Hitler’s wishes

Like many radical German nationalists, Adolf Hitler believed the lie that the German army had lost the First World War in 1918 because it had been “stabbed in the back” on the home front by traitors, Jews and criminals. During the Second World War, Hitler vowed that he would foil any domestic uprising through ruthless measures. As he explained in a speech to leading Nazi officials on 23 May 1942, concentration camps played a central role in his destructive vision.

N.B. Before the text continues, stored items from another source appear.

Computed values

With DFT-r2SCAN, we obtain for tetragonal ZrAgSn₂ [P4/nmm, No. 129] a temperature coefficient of resistivity at room temperature of 0.35 % per K, a volume resistivity at 77 K of 5.3 μΩ-cm, a 8 nm wire resistivity at room temperature along the best of three axes of 45 μΩ-cm, a current-weighted carrier mean free path ℓ (300 K) of 6.3 nm, a Drude scattering time τ at room temperature of 9.7 fs and an electronic heat conductivity λ_e at room temperature by the Wiedemann–Franz–Lorenz law of 24 W/mK.
Calculations on rock-salt ScSb [Fm-3m] with PBEsol+SOC yield a temperature coefficient of resistivity at room temperature of 0.37 % per K, a volume resistivity at 77 K of 2.2 μΩ-cm, a 8 nm wire resistivity at room temperature along the best of three axes of 49 μΩ-cm, a current-weighted carrier mean free path ℓ (300 K) of 24 nm, a Drude scattering time τ at room temperature of 34 fs and an electronic heat conductivity λ_e at room temperature by the Wiedemann–Franz–Lorenz law of 46 W/mK.
Calculations on V3Rh [Pm-3n] with DFT-r2SCAN yield a temperature coefficient of resistivity at room temperature of 0.39 % per K, a volume resistivity at 77 K of 2.1 μΩ-cm, a 8 nm wire resistivity at room temperature along the best of three axes of 37 μΩ-cm, a current-weighted carrier mean free path ℓ (300 K) of 6.3 nm, a Drude scattering time τ at room temperature of 15 fs and an electronic heat conductivity λ_e at room temperature by the Wiedemann–Franz–Lorenz law of 32 W/mK.
With DFT-r2SCAN, we obtain for tetragonal La₂MgGa₇ [P-4m2, No. 115] a temperature coefficient of resistivity at room temperature of 0.35 % per K, a volume resistivity at 77 K of 9.1 μΩ-cm, a 8 nm wire resistivity at room temperature along the best of three axes of 60 μΩ-cm, a current-weighted carrier mean free path ℓ (300 K) of 3.9 nm, a Drude scattering time τ at room temperature of 5.7 fs and an electronic heat conductivity λ_e at room temperature by the Wiedemann–Franz–Lorenz law of 16 W/mK.
Calculations on cubic BaLaRh₄ [F-43m, No. 216] with DFT-r2SCAN yield a temperature coefficient of resistivity at room temperature of 0.35 % per K, a volume resistivity at 77 K of 7.2 μΩ-cm, a 8 nm wire resistivity at room temperature along the best of three axes of 56 μΩ-cm, a current-weighted carrier mean free path ℓ (300 K) of 4.3 nm, a Drude scattering time τ at room temperature of 7.9 fs and an electronic heat conductivity λ_e at room temperature by the Wiedemann–Franz–Lorenz law of 20 W/mK.
With DFT-r2SCAN, we obtain for tetragonal Mg₄In₂N [I4₁/amd, No. 141] a temperature coefficient of resistivity at room temperature of 0.38 % per K, a volume resistivity at 77 K of 1.7 μΩ-cm, a 8 nm wire resistivity at room temperature along the best of three axes of 27 μΩ-cm, a current-weighted carrier mean free path ℓ (300 K) of 28 nm, a Drude scattering time τ at room temperature of 30 fs and an electronic heat conductivity λ_e at room temperature by the Wiedemann–Franz–Lorenz law of 63 W/mK.
Calculations on tetragonal LaAuSb₂ [P4/nmm, No. 129] with PBEsol+SOC yield a temperature coefficient of resistivity at room temperature of 0.34 % per K, a volume resistivity at 77 K of 8.3 μΩ-cm, a 8 nm wire resistivity at room temperature along the best of three axes of 56 μΩ-cm, a current-weighted carrier mean free path ℓ (300 K) of 6.3 nm, a Drude scattering time τ at room temperature of 7.5 fs and an electronic heat conductivity λ_e at room temperature by the Wiedemann–Franz–Lorenz law of 18 W/mK.
Calculations on hexagonal YPdSn [P-62m, No. 189] with PBEsol+SOC yield a temperature coefficient of resistivity at room temperature of 0.35 % per K, a volume resistivity at 77 K of 6.2 μΩ-cm, a 8 nm wire resistivity at room temperature along the best of three axes of 33 μΩ-cm, a current-weighted carrier mean free path ℓ (300 K) of 9.3 nm, a Drude scattering time τ at room temperature of 18 fs and an electronic heat conductivity λ_e at room temperature by the Wiedemann–Franz–Lorenz law of 23 W/mK.
With DFT-r2SCAN, we obtain for hexagonal Zr₅AlSn₃ [P6₃/mcm, No. 193] a temperature coefficient of resistivity at room temperature of 0.36 % per K, a volume resistivity at 77 K of 12 μΩ-cm, a 8 nm wire resistivity at room temperature along the best of three axes of 41 μΩ-cm, a current-weighted carrier mean free path ℓ (300 K) of 3.4 nm, a Drude scattering time τ at room temperature of 9.2 fs and an electronic heat conductivity λ_e at room temperature by the Wiedemann–Franz–Lorenz law of 11 W/mK.
With DFT-r2SCAN, we obtain for CoNiSi4 [P4/mmm] a temperature coefficient of resistivity at room temperature of 0.43 % per K, a volume resistivity at 77 K of 0.50 μΩ-cm, a 8 nm wire resistivity at room temperature along the best of three axes of 23 μΩ-cm, a current-weighted carrier mean free path ℓ (300 K) of 24 nm, a Drude scattering time τ at room temperature of 23 fs and an electronic heat conductivity λ_e at room temperature by the Wiedemann–Franz–Lorenz law of 120 W/mK.
With DFT-r2SCAN, we obtain for Sc4As3S [Cmmm] a temperature coefficient of resistivity at room temperature of 0.39 % per K, a volume resistivity at 77 K of 1.6 μΩ-cm, a 8 nm wire resistivity at room temperature along the best of three axes of 32 μΩ-cm, a current-weighted carrier mean free path ℓ (300 K) of 14 nm, a Drude scattering time τ at room temperature of 19 fs and an electronic heat conductivity λ_e at room temperature by the Wiedemann–Franz–Lorenz law of 44 W/mK.
Calculations on Nb3Sb [Pm-3n] with DFT-r2SCAN yield a temperature coefficient of resistivity at room temperature of 0.37 % per K, a volume resistivity at 77 K of 8.9 μΩ-cm, a 8 nm wire resistivity at room temperature along the best of three axes of 97 μΩ-cm, a current-weighted carrier mean free path ℓ (300 K) of 5.1 nm, a Drude scattering time τ at room temperature of 13 fs and an electronic heat conductivity λ_e at room temperature by the Wiedemann–Franz–Lorenz law of 11 W/mK.
With DFT-r2SCAN, we obtain for orthorhombic Zr₃GaN [Cmcm, No. 63] a temperature coefficient of resistivity at room temperature of 0.38 % per K, a volume resistivity at 77 K of 4.4 μΩ-cm, a 8 nm wire resistivity at room temperature along the best of three axes of 24 μΩ-cm, a current-weighted carrier mean free path ℓ (300 K) of 4.7 nm, a Drude scattering time τ at room temperature of 9.9 fs and an electronic heat conductivity λ_e at room temperature by the Wiedemann–Franz–Lorenz law of 22 W/mK.
Calculations on tetragonal IrAl₄Ge [I4₁/amd, No. 141] with DFT-r2SCAN yield a temperature coefficient of resistivity at room temperature of 0.39 % per K, a volume resistivity at 77 K of 2.1 μΩ-cm, a 8 nm wire resistivity at room temperature along the best of three axes of 43 μΩ-cm, a current-weighted carrier mean free path ℓ (300 K) of 11 nm, a Drude scattering time τ at room temperature of 12 fs and an electronic heat conductivity λ_e at room temperature by the Wiedemann–Franz–Lorenz law of 43 W/mK.
With DFT-r2SCAN, we obtain for tetragonal Mg₄AuIn₂ [I4/mmm, No. 139] a temperature coefficient of resistivity at room temperature of 0.35 % per K, a volume resistivity at 77 K of 1.5 μΩ-cm, a 8 nm wire resistivity at room temperature along the best of three axes of 17 μΩ-cm, a current-weighted carrier mean free path ℓ (300 K) of 17 nm, a Drude scattering time τ at room temperature of 13 fs and an electronic heat conductivity λ_e at room temperature by the Wiedemann–Franz–Lorenz law of 94 W/mK.
Calculations on orthorhombic yttrium tritelluride (YTe₃) [Cmcm, No. 63] with PBEsol+SOC yield a temperature coefficient of resistivity at room temperature of 0.35 % per K, a volume resistivity at 77 K of 3.4 μΩ-cm, a 8 nm wire resistivity at room temperature along the best of three axes of 29 μΩ-cm, a current-weighted carrier mean free path ℓ (300 K) of 11 nm, a Drude scattering time τ at room temperature of 8.5 fs and an electronic heat conductivity λ_e at room temperature by the Wiedemann–Franz–Lorenz law of 41 W/mK.
With DFT-r2SCAN, we obtain for orthorhombic ScNi₄Si [Cmmm, No. 65] a temperature coefficient of resistivity at room temperature of 0.38 % per K, a volume resistivity at 77 K of 1.9 μΩ-cm, a 8 nm wire resistivity at room temperature along the best of three axes of 23 μΩ-cm, a current-weighted carrier mean free path ℓ (300 K) of 7.6 nm, a Drude scattering time τ at room temperature of 15 fs and an electronic heat conductivity λ_e at room temperature by the Wiedemann–Franz–Lorenz law of 48 W/mK.
With PBEsol+SOC, we obtain for orthorhombic La₂Ir₂Cu [Immm, No. 71] a temperature coefficient of resistivity at room temperature of 0.34 % per K, a volume resistivity at 77 K of 11 μΩ-cm, a 8 nm wire resistivity at room temperature along the best of three axes of 51 μΩ-cm, a current-weighted carrier mean free path ℓ (300 K) of 3.5 nm, a Drude scattering time τ at room temperature of 7.0 fs and an electronic heat conductivity λ_e at room temperature by the Wiedemann–Franz–Lorenz law of 15 W/mK.
With PBEsol+SOC, we obtain for hexagonal Zr₆RuSb₂ [P-62m, No. 189] a temperature coefficient of resistivity at room temperature of 0.35 % per K, a volume resistivity at 77 K of 18 μΩ-cm, a 8 nm wire resistivity at room temperature along the best of three axes of 61 μΩ-cm, a current-weighted carrier mean free path ℓ (300 K) of 1.7 nm, a Drude scattering time τ at room temperature of 5.3 fs and an electronic heat conductivity λ_e at room temperature by the Wiedemann–Franz–Lorenz law of 7.3 W/mK.
With PBEsol+SOC, we obtain for tetragonal Nb₂Sn [I4/mmm, No. 139] a temperature coefficient of resistivity at room temperature of 0.37 % per K, a volume resistivity at 77 K of 3.1 μΩ-cm, a 8 nm wire resistivity at room temperature along the best of three axes of 31 μΩ-cm, a current-weighted carrier mean free path ℓ (300 K) of 7.4 nm, a Drude scattering time τ at room temperature of 13 fs and an electronic heat conductivity λ_e at room temperature by the Wiedemann–Franz–Lorenz law of 32 W/mK.
With DFT-r2SCAN, we obtain for orthorhombic BaRu₂Ge₂ [Fddd, No. 70] a temperature coefficient of resistivity at room temperature of 0.36 % per K, a volume resistivity at 77 K of 12 μΩ-cm, a 8 nm wire resistivity at room temperature along the best of three axes of 89 μΩ-cm, a current-weighted carrier mean free path ℓ (300 K) of 8.7 nm, a Drude scattering time τ at room temperature of 25 fs and an electronic heat conductivity λ_e at room temperature by the Wiedemann–Franz–Lorenz law of 10 W/mK.
With DFT-r2SCAN, we obtain for NiCuAuZn [Pmmm] a temperature coefficient of resistivity at room temperature of 0.35 % per K, a volume resistivity at 77 K of 0.95 μΩ-cm, a 8 nm wire resistivity at room temperature along the best of three axes of 17 μΩ-cm, a current-weighted carrier mean free path ℓ (300 K) of 26 nm, a Drude scattering time τ at room temperature of 30 fs and an electronic heat conductivity λ_e at room temperature by the Wiedemann–Franz–Lorenz law of 140 W/mK.
With DFT-r2SCAN, we obtain for orthorhombic LaMg₆Zn₆ [Immm, No. 71] a temperature coefficient of resistivity at room temperature of 0.36 % per K, a volume resistivity at 77 K of 2.1 μΩ-cm, a 8 nm wire resistivity at room temperature along the best of three axes of 15 μΩ-cm, a current-weighted carrier mean free path ℓ (300 K) of 16 nm, a Drude scattering time τ at room temperature of 17 fs and an electronic heat conductivity λ_e at room temperature by the Wiedemann–Franz–Lorenz law of 59 W/mK.
Calculations on tetragonal VWMo₆ [P4/mmm, No. 123] with DFT-r2SCAN yield a temperature coefficient of resistivity at room temperature of 0.39 % per K, a volume resistivity at 77 K of 0.64 μΩ-cm, a 8 nm wire resistivity at room temperature along the best of three axes of 17 μΩ-cm, a current-weighted carrier mean free path ℓ (300 K) of 14 nm, a Drude scattering time τ at room temperature of 15 fs and an electronic heat conductivity λ_e at room temperature by the Wiedemann–Franz–Lorenz law of 110 W/mK.
Calculations on cubic Laves phase LaPt₂ with DFT-r2SCAN yield a temperature coefficient of resistivity at room temperature of 0.34 % per K, a volume resistivity at 77 K of 6.0 μΩ-cm, a 8 nm wire resistivity at room temperature along the best of three axes of 51 μΩ-cm, a current-weighted carrier mean free path ℓ (300 K) of 9.7 nm, a Drude scattering time τ at room temperature of 18 fs and an electronic heat conductivity λ_e at room temperature by the Wiedemann–Franz–Lorenz law of 26 W/mK.
With DFT-r2SCAN, we obtain for cubic HfRuPtZn [F-43m, No. 216] a temperature coefficient of resistivity at room temperature of 0.36 % per K, a volume resistivity at 77 K of 1.7 μΩ-cm, a 8 nm wire resistivity at room temperature along the best of three axes of 85 μΩ-cm, a current-weighted carrier mean free path ℓ (300 K) of 59 nm, a Drude scattering time τ at room temperature of 79 fs and an electronic heat conductivity λ_e at room temperature by the Wiedemann–Franz–Lorenz law of 77 W/mK.
Calculations on HfNi2Si2 [I4/mmm] with DFT-r2SCAN yield a temperature coefficient of resistivity at room temperature of 0.38 % per K, a volume resistivity at 77 K of 1.8 μΩ-cm, a 8 nm wire resistivity at room temperature along the best of three axes of 16 μΩ-cm, a current-weighted carrier mean free path ℓ (300 K) of 8.8 nm, a Drude scattering time τ at room temperature of 13 fs and an electronic heat conductivity λ_e at room temperature by the Wiedemann–Franz–Lorenz law of 61 W/mK.
Calculations on orthorhombic Y₂ScRuGa₃Ge₂ [Amm2, No. 38] with DFT-r2SCAN yield a temperature coefficient of resistivity at room temperature of 0.36 % per K, a volume resistivity at 77 K of 10 μΩ-cm, a 8 nm wire resistivity at room temperature along the best of three axes of 78 μΩ-cm, a current-weighted carrier mean free path ℓ (300 K) of 6.6 nm, a Drude scattering time τ at room temperature of 18 fs and an electronic heat conductivity λ_e at room temperature by the Wiedemann–Franz–Lorenz law of 10 W/mK.
With DFT-r2SCAN, we obtain for rhombohedral zirconium monoboride (ZrB) [R-3m, No. 166] a temperature coefficient of resistivity at room temperature of 0.41 % per K, a volume resistivity at 77 K of 1.8 μΩ-cm, a 8 nm wire resistivity at room temperature along the best of three axes of 26 μΩ-cm, a current-weighted carrier mean free path ℓ (300 K) of 11 nm, a Drude scattering time τ at room temperature of 20 fs and an electronic heat conductivity λ_e at room temperature by the Wiedemann–Franz–Lorenz law of 42 W/mK.
Calculations on rhombohedral MgRh₄Ga₃ [R-3m, No. 166] with DFT-r2SCAN yield a temperature coefficient of resistivity at room temperature of 0.37 % per K, a volume resistivity at 77 K of 0.64 μΩ-cm, a 8 nm wire resistivity at room temperature along the best of three axes of 25 μΩ-cm, a current-weighted carrier mean free path ℓ (300 K) of 53 nm, a Drude scattering time τ at room temperature of 51 fs and an electronic heat conductivity λ_e at room temperature by the Wiedemann–Franz–Lorenz law of 170 W/mK.
With PBEsol+SOC, we obtain for beta-WB [Cmcm] a temperature coefficient of resistivity at room temperature of 0.40 % per K, a volume resistivity at 77 K of 1.9 μΩ-cm, a 8 nm wire resistivity at room temperature along the best of three axes of 20 μΩ-cm, a current-weighted carrier mean free path ℓ (300 K) of 5.6 nm, a Drude scattering time τ at room temperature of 6.6 fs and an electronic heat conductivity λ_e at room temperature by the Wiedemann–Franz–Lorenz law of 51 W/mK.
With DFT-r2SCAN, we obtain for ScB4 [P4/mbm] a temperature coefficient of resistivity at room temperature of 0.42 % per K, a volume resistivity at 77 K of 4.0 μΩ-cm, a 8 nm wire resistivity at room temperature along the best of three axes of 43 μΩ-cm, a current-weighted carrier mean free path ℓ (300 K) of 8.8 nm, a Drude scattering time τ at room temperature of 13 fs and an electronic heat conductivity λ_e at room temperature by the Wiedemann–Franz–Lorenz law of 21 W/mK.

111 – Confidential speech by Adolf Hitler (recorded by Joseph Goebbels) on executing camp inmates, 1942

Hitler and Himmler at the 1938 Nuremberg rally

United States Holocaust Memorial Museum, courtesy of Estelle Bechoefer

There will never be a revolution if we protect ourselves from rebellious elements. In this context the Führer issues Himmler with an express order to the effect that if we should find ourselves faced with a really critical situation and there is a risk of the Reich sinking into chaos, then rather than letting the criminals in the concentration camps loose on the German population it will be his task to shoot them all. If this had been done in 1918 there wouldn’t have been a revolution; for it was only after the prison gates were opened that the revolution became dangerous. It is better to shoot the criminals than to leave a defenceless people, whose heroes are either at the front or have been killed, to their mercy.